The Boston Phoenix
August 28 - September 4, 1997

[Dr. Lovemonkey]

by Rudy Cheeks


[Dr. Lovemonkey] Dear Dr. Lovemonkey,

I live in a big old Victorian house with a lot of rooms. Recently, an ex-boyfriend of mine (who still remains a good friend) was visiting. He was sleeping in the bedroom across the hall from me. Another male friend from out of town stopped in unexpectedly that evening. We've been good friends for years but never actually lovers. Well, what can I say? Things just happened, and I ended up having sex with my out-of-town friend. This just happened spontaneously.

It was a bit noisy, I suspect. I also suspect that my ex heard the carnal activity, since the doors were open, both to my room and the one across the hall, where he was staying, but I'm not sure. Should I call and explain?

Alyson

Dear Alyson,

No . . . but thanks for entertaining us with your fabulous story.

Dear Dr. Lovemonkey,

I am a single guy living in (gasp) Manhattan, and I have designs on a very attractive woman who lives in my building. I've run into her twice in four months and managed some conversation. Is it:

a) a problem to date someone in your own building?

b) a good idea to drop by her place or to wait until the next time I bump into her?

Thanks, Michael

Dear Michael,

I wouldn't imagine a problem with dating someone who lives in your building. In fact, it could be quite convenient and fun. You may want to take this very gradually, though, because if she or (gasp!) you turn out to be an incredible psycho-stalker with absolutely no life outside of torturing the person you are obsessed with, it could be very unpleasant to live down the hall from each other.

While Dr. Lovemonkey does not believe this could ever be the case with someone possessing the taste and intelligence to write in to his column, but a few years back I was one of the unlucky few who wasted precious hours of my life watching the movie Sliver. For those of you unfamiliar with the film, Sharon Stone's character dates William Baldwin's, and they live in the same building, and he turns out to be nuts, and . . . . Well, suffice it to say that although the film really blows, there is some redeeming social value in the fact that Sharon does take off her clothes a lot.

So I'd probably wait to bump into her again (your neighbor, not Sharon Stone) and maybe ask her if she'd like to grab a cup of coffee or tea somewhere (like under the sheets of your kabillion dollar motorized water bed . . . whoops, only kidding there, Michael).

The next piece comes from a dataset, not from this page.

[r2SCAN meta-GGA] TiVCo2Sb2 [P-4m2] (remark: without LO-TO splitting): ω_max(Γ) = 272 1/cm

That way, the atmosphere is more casual, and therefore more conducive to getting to know each other. Dropping by her place may be considered a bit too forward if you two are only mild acquaintances, and you want whatever transpires to unfold comfortably.

Dear Dr. Lovemonkey,

One reason I moved to this wondrous city (Providence) was for a better romantic life, but such has not yet materialized. My main theory as to why is that I've lost the knack (if I ever had it) of really being able to see women, as opposed to just seeing their bodies.

I know that they are people inside, but I don't end up focusing on that enough of the time. I know that the media's supposedly insidious messages have something to do with this, but I'm not interested in shifting the responsibility off of myself. I'd like to stop being lonely, but I'm getting in my own way, and I don't want to be a "guy." Any practical advice?

G.

Dear G.,

Let me see if I've got this right -- you moved to Providence because you believed it would lead to a better romantic life? Someone tipped you off with some insider information about the gondola months before it arrived, right?

Pay no attention to Dr. Lovemonkey. He simply has been living here too long. In terms of your concern about seeing only women's bodies, all I can say is that you've just gotta slow down a bit.

Things always seem to develop when you least expect them. You've already got the right idea, which is to keep reminding yourself that you want a relationship with a person, not just a roll-around with another body.

If you truly enjoy people, no matter what the packaging, it tends to shine through, and others will sense this and appreciate it. When you connect with people because you like them and like being with them, romance can arise. If you're out scouting bodies, you often get just that -- a body -- and, as you know, this is rather one-dimensional. Cultivate friendships.

Dear Dr. Lovemonkey,

Re: your column of 8/21. Two things: why does long blond hair have anything more to do with sexual promiscuity than body piercings? Or was that a joke? If so, I just got it, but if not, you've got some splainin' to do.

Also: it's Bob Carlisle who sings "Butterfly Kisses," not Michael Bolton, and I'd love to have either of their heads on a stake.

Thanks, Levi

Dear Levi,

What I said to the hapless Chuckie last week concerning his query about whether a sexual encounter was more likely with women sporting pierced body parts was that maybe he should look for someone with "long blond hair and low self-esteem."

Yes, that was a joke, but the operative phrase in my response was "low self-esteem." Long blond hair was just thrown in to bulk up the answer.

And although I mentioned both "Butterfly Kisses" and Michael Bolton, on closer inspection you may notice that I did not identify Bolton as the singer of that song. I'm glad you read the column, but don't thank me prematurely, as I have yet to produce either head on a stake.